“Account of a Visit from St. Nicholas”, as the poem was first called, was first published anonymously in New York’s Troy Sentinel newspaper on December 23, 1823. An college classmate from Troy, Jack Casey, recently told me of two trials in Troy over the authorship of the poem – the first, in 2013, resulting in a hung jury, and the second in favor of Henry Livingston Jr., a poet and farmer from Poughkeepsie, N.Y. Jack and his lawyer buddies dreamed up the idea for the trial, based on the long-running controversy over whether Livingston or Clement Clarke Moore, a professor of Middle East and Greek literature and theology, was its author. They never met, and Moore did not take credit for the poem until long after Livingston had died. Moore is considered by most as the author, but Mary Van Deusen, a descendant of Livingston, claims her great great great great great grandfather as the author.
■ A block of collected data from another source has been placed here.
Simulation summary

Calculations on NbCu6Al5 in Cmmm with PET-MAD-S 1.6 (machine-learned potential) (remark: doubtful: it relaxed to a cell whose proportions differ from the given one's by over 8%) yield a softest optical mode frequency at q = 0 (negative if unstable) of 74.81 cm^-1. Calculations on Hf2TeOH2Br2 in Pm with SevenNet-l3i5+D3(BJ) (machine-learned potential) yield a softest optical mode frequency at q = 0 (negative if unstable) of 71.52 cm^-1. With HSE06, we obtain for CuCo<sub>2</sub>Ti<sub>3</sub> in No. 123 a softest optical mode frequency at q = 0 (negative if unstable) of 72.69 cm^-1. Calculations on C<sub>14</sub>N<sub>2</sub>H<sub>6</sub>SeS in No. 1 (under 6 GPa pressure) with rVV10 (remark: doubtful: the cell isn't fully relaxed) yield a softest optical mode frequency at q = 0 (negative if unstable) of 64.30 cm^-1.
{"compound": "triclinic Au₂Cu₁₃", "space_group": "P1̄, #2", "method": "HSE06 hybrid DFT", "remark": "doubtful: it includes the strain energy of another functional's geometry", "formation energy [eV/atom]": -0.01}
{"compound": "tetragonal InGaAl₂N₄", "space_group": "P4̄2c, #112", "system": "point defect V_Ga⁰, 32-atom simulation cell", "method": "DSH", "theoretical gap between filled and empty levels [eV]": 0.000, "net spin moment of the cell [μB]": 1, "largest spin moment on one atom [μB]": 0.207}
{"compound": "LuCu2O4", "space_group": "I41/a", "method": "r2SCAN meta-GGA", "remark": "doubtful: the cell may not be fully relaxed", "density of states within about 0.4 eV of the Fermi level [states/eV per atom]": 0.242, "spin polarisation near the Fermi level [%]": 89.78, "largest spin moment on one atom [μB]": 0.376}
{"compound": "rhombohedral Ba₂Mg₁₇", "space_group": "R3̄m, #166", "system": "point defect Ca_Ba, 1-in-4 replacement", "method": "AM05", "density of states within about 0.4 eV of the Fermi level [states/eV per atom]": 0.504}
{"compound": "Ca2Pd3Si", "space_group": "R-3m", "system": "Ge substituting for Si, 12.5% Ge", "method": "r2SCAN meta-GGA", "lattice constant a [Å]": 5.603, "lattice constant c [Å]": 12.08, "mean distance from the doped site to its 6 nearest neighbours [Å]": 2.645, "change in volume per atom [%]": 0.363}
{"compound": "monoclinic Sr₂ZnNAs", "space_group": "P2₁/m, #11", "method": "DFT (PBEsol)", "elastic Debye temperature [K]": 310.5}
{"compound": "A15 Nb3Ge", "space_group": "Pm-3n", "system": "Mn substituting for Nb, 1 in 24", "method": "r2SCAN meta-GGA", "density of states within about 0.4 eV of the Fermi level [states/eV per atom]": 0.946, "spin polarisation near the Fermi level [%]": -9.43, "net spin moment of the cell [μB]": 3.552, "largest spin moment on one atom [μB]": 3.372}
{"compound": "rhombohedral LaY₄Se₅ (112̄0)", "space_group": "R3̄m, #166", "system": "film thickness 4.0 Å", "method": "HSEsol", "theoretical band gap [eV]": 0.00}
{"compound": "tetragonal Ca₂Pt₃PdAl₄", "space_group": "P4̄m2, #115", "system": "point defect V_Pd⁰, 40-atom simulation cell", "method": "r2SCAN meta-GGA", "mean outward shift of the defect site's first shell of neighbours [Å]": -0.219, "largest shift of a host atom [Å]": 0.235}
{"compound": "cubic CsRbHgTe", "space_group": "F4̄3m, #216", "system": "point defect Te_Hg⁰, vs. pure elements, 32 atoms/cell", "method": "r2SCAN+D4", "remark": "doubtful: it includes the strain energy of another functional's geometry", "formation energy [eV]": 0.81}
{"compound": "RhNiZn2", "space_group": "Fm-3m", "system": "(110) surface, 8.2 Å film", "method": "r2SCAN+rVV10", "work function [eV]": 4.78}
{"compound": "beta-Ge3N4", "space_group": "P63/m", "system": "Pt substituting for Ge, 1 in 12", "method": "HSE06 hybrid DFT", "theoretical widest gap near the Fermi level [eV]": 1.580, "theoretical gap between filled and empty levels [eV]": 1.580}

crystal & space group & theory & bulk modulus K [GPa] \\
\hline
Y₂Ir₃Ge₅ & Ibam, no. 72 & r²SCAN & 153 \\
half-Heusler ZrPtPb & - & r²SCAN & 134 \\
Ba4Hf3TaO12 & Im-3m & r²SCAN & 176 \\
Ta₅IrSi₂ & I4/mcm, no. 140 & r²SCAN & 240 \\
DFT results

[DFT (r2SCAN)] (110) NbEuLaSrO6 surface in P-1 (remark: perhaps lowered by a distortion): specific surface energy = 0.9 J/m^2
[DFT (r2SCAN)] (11-20) Cu17Sc2 surface in R-3m: specific surface energy = 1.5 J/m^2
[DFT (r2SCAN)] marokite (Mn2CaO4), (100) surface plane: specific surface energy = 0.8 J/m^2
[DFT (r2SCAN)] (001) BeTa2 surface in I4/mcm: specific surface energy = 3.1 J/m^2
[DFT (r2SCAN)] Y2CH in P3m1, (0001) surface: specific surface energy = 0.6 J/m^2
[DFT (r2SCAN)] Nb5Ge3C in P63/mcm, (11-22) surface: specific surface energy = 2.0 J/m^2
[DFT (r2SCAN)] (10-10) ordered Ta1.5Nb1.5Sn surface in R32: specific surface energy = 2.0 J/m^2
[r²SCAN+rVV10] (001) SnTe3 surface in P21/m: specific surface energy = 0.3 J/m^2
[DFT (r2SCAN)] (10-12) Mn2BiO6 surface in P-31m: specific surface energy = 0.7 J/m^2
[r²SCAN+rVV10] (121) Bi5Pd3Sr2 surface in Ibam: specific surface energy = 0.6 J/m^2
[r²SCAN+rVV10] (001) Bi2SnGa2 surface in I4/mmm: specific surface energy = 0.4 J/m^2
[DFT (r2SCAN)] (130) Ag4Mg4Ba5 surface in I4/m: specific surface energy = 0.5 J/m^2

DFT results

[r2SCAN] CaV2O6 in C2/m: computed bandgap = 3.20 eV
[HSE06] Mg4GeTe5 in #166: computed bandgap = 1.10 eV
[HSE06] Na3HTe in #194: computed bandgap = 3.43 eV
[HSE06] Cs2CdGeO4 in Pca21: computed bandgap = 4.21 eV
[r2SCAN] Bi2Sc2ThLaSb2 in #166: computed bandgap = 0.00 eV
[r²SCAN0] ordered Ge0.5Si0.5O2 in #82: computed bandgap = 8.12 eV
[HSE06] boron sulfide in #9: computed bandgap = 3.04 eV [observed: B2S3 (phase not stated): band gap 3.7 eV]
[r²SCAN+rVV10] delafossite CuScO2 in R-3m: computed bandgap = 2.44 eV [observed: optical gap 3.88 eV (3-layer polytype, powder, UV-vis absorption spectra)]
[r²SCAN+rVV10] ordered Mg0.5Hg0.25Cd0.25Se in #121: computed bandgap = 1.49 eV
[HSE06] Cs4B6Sb11 in R3: computed bandgap = 1.13 eV
[HSE06] Sn2Ge3SiO12 in #35: computed bandgap = 3.53 eV
[r²SCANh] AgHg3Ti3NbO12 in R3: computed bandgap = 2.96 eV
[r²SCAN+U] GaVO3 in P-1: computed bandgap = 1.50 eV
[HSE06] yttrium oxyiodide in #129: computed bandgap = 4.43 eV
[HSE06] AlGeP in #156: computed bandgap = 1.29 eV
[HSE06] Ba2Te7O16 in #1: computed bandgap = 3.30 eV
[HSE06] B7O6N3 in Cm: computed bandgap = 5.33 eV
[HSE06] Zn2SnAs2I2 in P-4m2: computed bandgap = 1.70 eV
[HSE06] AlLaSrGeO6 in #216: computed bandgap = 5.33 eV
[r²SCAN+U] Ta6V3O11 in P-3m1: computed bandgap = 1.29 eV
[HSE06] TiScLaBaO6 in #146: computed bandgap = 4.58 eV
[rev-vdW-DF2] discandium carbide in #164: computed bandgap = 0.00 eV
[HSE06] Sr2Bi2O5 (strontium bismuth oxide) in #62: computed bandgap = 3.20 eV
[HSE06] Bi2DyO4Cl in #123 (remark: 4f levels left out): computed bandgap = 2.42 eV
[HSE06] Bi4(O2)F10 in P-1: computed bandgap = 4.51 eV
[HSE06] Li2CuTaTe4 (lithium copper tantalum telluride) in #111: computed bandgap = 2.06 eV
[TASK] ternary skutterudite Ge3Ir2S3 in R-3: computed bandgap = 1.53 eV
[r²SCAN+rVV10] TaTiSrKO6 in #99: computed bandgap = 2.06 eV
[HSE06] BaEuF4 (barium europium fluoride) in #166: computed bandgap = 2.59 eV
[HSE06] Cd2HgSeS2 in #44: computed bandgap = 1.19 eV
[HSE06] TiFeBiSrO6 in #7: computed bandgap = 3.54 eV
[r2SCAN] CaCu6O8 (calcium copper oxide) in #225: computed bandgap = 0.00 eV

Computed values

With r2SCAN meta-GGA, we obtain for tetragonal Li3Ru2ZnP3 (P4/nmm, tetragonal) a calculated VBM–CBM gap of 0.0 eV. Calculations on Ba2ThHfO6 (C2/m) with HSE06 hybrid DFT yield a calculated VBM–CBM gap of 5.6 eV. Calculations on Cu2ZnB2S5 (P21) with HSE06 hybrid DFT yield a calculated VBM–CBM gap of 1.9 eV. Calculations on tetragonal Ba2CrWO6 (I4/mmm, tetragonal) with r²SCAN+U+rVV10 yield a calculated VBM–CBM gap of 0.6 eV. Calculations on DyTaO4 (C2/c) with HSE06 hybrid DFT (remark: 4f levels left out) yield a calculated VBM–CBM gap of 5.7 eV. Calculations on NaCu2NbS4 (Ama2) with GGA-PBE yield a calculated VBM–CBM gap of 1.7 eV. With r2SCAN meta-GGA, we obtain for tetragonal RbCuF4 (I4/mcm, tetragonal) a calculated VBM–CBM gap of 1.3 eV. With HSE06 hybrid DFT, we obtain for monoclinic NaSb2 (C2/m, monoclinic) a calculated VBM–CBM gap of 0.3 eV. Calculations on LaPd3Ga2 (P6/mmm) with r2SCAN meta-GGA yield a calculated VBM–CBM gap of 0.0 eV. Calculations on tetragonal BaAg2S2 (I4/mmm, tetragonal) with HSE06 hybrid DFT yield a calculated VBM–CBM gap of 1.9 eV. Calculations on Ce2PdIn8 (P4/mmm) with GGA-PBE yield a calculated VBM–CBM gap of 0.0 eV. Experiment gives it a band gap of 0 eV (a metal, no gap). With HSEsol, we obtain for Na2CuBe3As3 (Imm2) a calculated VBM–CBM gap of 1.1 eV. With GGA-PBE, we obtain for Sr2Pd2Al (Fdd2) a calculated VBM–CBM gap of 0.0 eV. Calculations on hexagonal Ba2SrF6 (P-62m, hexagonal) with HSE06 hybrid DFT yield a calculated VBM–CBM gap of 8.3 eV. With HSEsol, we obtain for alpha-BiB3O6 (C2) a calculated VBM–CBM gap of 5.3 eV. In the lab, BiB3O6 (C2) shows a band gap of 4.55 eV (single crystal). Calculations on monoclinic strontium carbonate (P21/m, monoclinic) with r2SCAN meta-GGA yield a calculated VBM–CBM gap of 5.2 eV. Calculations on hexagonal Sc2CS (P63/mmc, hexagonal) with HSE06 hybrid DFT yield a calculated VBM–CBM gap of 0.4 eV. Calculations on tetragonal Rb3Co4O8 (P-4, tetragonal) with r²SCAN+U yield a calculated VBM–CBM gap of 1.0 eV. Calculations on tetragonal Ba4MgSb2Te2 (P-4m2, tetragonal) with HSE06 hybrid DFT yield a calculated VBM–CBM gap of 0.4 eV. With GGA-PBE, we obtain for monoclinic Li3In (P21/m, monoclinic) a calculated VBM–CBM gap of 0.0 eV. With GW (G₀W₀@r²SCAN), we obtain for monoclinic CsAsS2 (Cc, monoclinic) (start: r²SCAN) a calculated VBM–CBM gap of 4.2 eV. Calculations on cubic KBaBi (F-43m, cubic) with HSE06 hybrid DFT yield a calculated VBM–CBM gap of 1.3 eV. With HSE06 hybrid DFT, we obtain for orthorhombic PbLuCuS3 (Cmcm, orthorhombic) a calculated VBM–CBM gap of 2.3 eV. With r²SCANh, we obtain for tetragonal lithium molybdate (I-4, tetragonal) a calculated VBM–CBM gap of 5.7 eV.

Donald Foster, a forensic linguist and Vassar college English professor, wrote a book, Author Unknown, supporting Mary, but Stephen Issenbaum, professor emeritus of history at the University of Massachusetts, wrote an article in 2001 in defense of Moore.
A version of the trial will be shown on the Hallmark Channel on December 17 and 18, although Casey did not get a part.
The poem is credited with giving us our depiction of Santa Claus, and the names of his eight tiny reindeer – except for Rudolph.